The deadline for most not-for-profits to file Form 990 with the IRS (May 15, 2024) has come and gone. Assuming your organization operates on a calendar-year tax basis and filed its Form 990 on time, you probably don’t want to think about tax reporting again until next spring. However, it’s important to keep your future Form 990 in mind as your organization carries out its programs and events this year.

4 overlooked issues

You’re probably already alert to issues such as unrelated business income and the risks potentially posed by political participation, excess benefit transactions and excessive compensation (and the need to report some of them). But you may not be paying as much attention to the following four:

1. Fundraising expenses. Your not-for-profit must report its income from fundraising activities, as well as its expenses, on Schedule G of Form 990. The IRS is always on the lookout for events that produce a relatively small amount of income compared with claimed expenses. In such situations, make sure you keep good records to withstand any potential IRS challenge.

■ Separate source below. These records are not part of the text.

{"formula": "O8 Sn1 V3", "sg": "Immm", "xc": "HSEsol", "remark": "doubtful: the cell and its end members may not have kept one structure", "energy of mixing from SnO2 and VO2 in the P42/mnm structure [meV/atom]": -15.28}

Computed values

HSE06 gives Si on Ga's site next to a vacancy of Ga in wurtzite GaN (P63mc) (charge +1, spin 3/2, about C1 symmetry, nucleus: Ga with 4 N at 1.93 to 1.94 Å, 3.89 Å from the atom with the most spin, mean of 2 alike) (remark: a state with opposed spins is lower; the ground state is unsure; the isotropic part lacks core polarization) a gallium-69 hyperfine parameter along the principal axis of weakest coupling of -34.6 MHz, a ⁶⁹Ga principal hyperfine coupling constant (second largest in magnitude) of -34.8 MHz and a ⁶⁹Ga A-tensor eigenvalue of largest magnitude of -35.8 MHz.

HSE06 predicts that Zn on the Ga site in beta-gallia (C2/m, no. 12) (charge 0, spin 1/2, on the Ga site with 4 O at a mean 1.84 Å, about Cs symmetry, nucleus: Ga with 4 O at 1.83 to 1.87 Å, 4.43 Å from the atom with the most spin, mean of 2 alike) (remark: the isotropic part lacks core polarization) has a gallium-69 hyperfine parameter along the principal axis of weakest coupling of -1.67 MHz, a ⁶⁹Ga principal hyperfine coupling constant (second largest in magnitude) of -3.81 MHz and a ⁶⁹Ga A-tensor eigenvalue of largest magnitude of -4.10 MHz.

HSE06 gives a defect pair of Sn on the Ga site and a Zn monovacancy in monoclinic IGZO (P2/m, no. 10) (Ga and Zn ordered in rows, charge 0, spin 1/2, about C1 symmetry, nucleus: Ga with 5 O at 1.86 to 2.18 Å, 4.46 Å from the atom with the most spin) (remark: this charge is never the stable one; the isotropic part lacks core polarization) a gallium-69 hyperfine parameter along the principal axis of weakest coupling of -5.42 MHz, a ⁶⁹Ga principal hyperfine coupling constant (second largest in magnitude) of -6.44 MHz and a ⁶⁹Ga A-tensor eigenvalue of largest magnitude of -6.66 MHz.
Calculations on Bi1 Li1 Te2 in R-3m, rhombohedral (temperature: 300, doping: 20) with a constant relaxation time in r²SCAN with spin-orbit coupling yield a Seebeck coefficient with 10²⁰ electrons per cm³ at 300 K from the bands alone of -70 μV/K and a Seebeck coefficient with 10²⁰ holes per cm³ at 300 K from the bands alone of 207 μV/K. Calculations on Ca3Pb in Pm-3m with r2SCAN meta-GGA yield a volume of 32 Å³ per atom. Calculations on PbS in Cmcm with HSE06 hybrid DFT yield a theoretical band gap of 1.6 eV. Experiment gives PbS (phase not stated) a band gap of 0.41 eV (bulk value). Calculations on Ga(NH3)H3 in Cmc21 with HSE06+D3 yield a theoretical least direct gap of 6.03 eV, a density of 1.93 g/cm³ and an energy above competing phases of 26 meV/atom. With r2SCAN meta-GGA, we obtain for As1 F6 Na1 in I4/m, tetragonal a net moment of 0.0 μB per atom. With an independent-particle absorption spectrum (r²SCAN, shifted to HSE06's gap), we obtain for Br2 Nb1 O1 in P-1, triclinic (gap: HSE06, wavelength: 589, thickness: 500) a theoretical height of the onset of absorption above the band gap of 0.32 eV, an absorption coefficient at 589 nm of 1.71 per μm and a limiting solar efficiency of a film 500 nm thick of 13.3 %. With r2SCAN meta-GGA, we obtain for ThCoB4 in Cmmm an energy of formation of -0.5 eV per atom. With r²SCAN+D4, we obtain for Mo1 P2 Se2 in P6$_3$/mmc, hexagonal a net moment of 0.0 μB per atom.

2. Operations abroad. Nonprofits are permitted to operate outside the United States without penalty. But your organization is required to answer questions on Form 990 relating to foreign bank accounts, activities in foreign countries and grants by foreign entities. The IRS will likely ratchet up its scrutiny if it finds inconsistencies or evidence of activities that don’t measure up to U.S. standards. If you operate abroad, professional tax advice is essential.

3. Diverted assets. Form 990 asks whether there has been any “diversion” of assets during the past year. Essentially, “diversion” means that funds have been misappropriated for personal reasons. If you answer “yes” to this question, you’ll need to provide a detailed explanation of the diversion and its resolution. However, even if you’ve provided a plausible explanation, a “yes” answer to this question may lead to an IRS audit. If you fail to attach an explanation, your audit exposure increases exponentially. To avoid the issue altogether, take every step (including implementing robust internal controls) to prevent fraud and other illegal asset diversions.

4. Loans to disqualified persons. Generally, loans from a tax-exempt organization to a disqualified person are prohibited on the state level. Form 990 asks if your nonprofit has made such loans. In the event your nonprofit has made a prohibited loan, your Form 990 will need to reflect a declining balance. Otherwise, it may look as though the loan isn’t being paid off in time — a certain red flag for the IRS. Again, if you don’t allow this activity, you won’t have anything to report.

Of course, if you engage a professional tax advisor to prepare your Form 990, your advisor will ask about all these subjects to ensure your organization properly reports its activities. But you can help your nonprofit minimize audit risk by keeping possible pitfalls top of mind.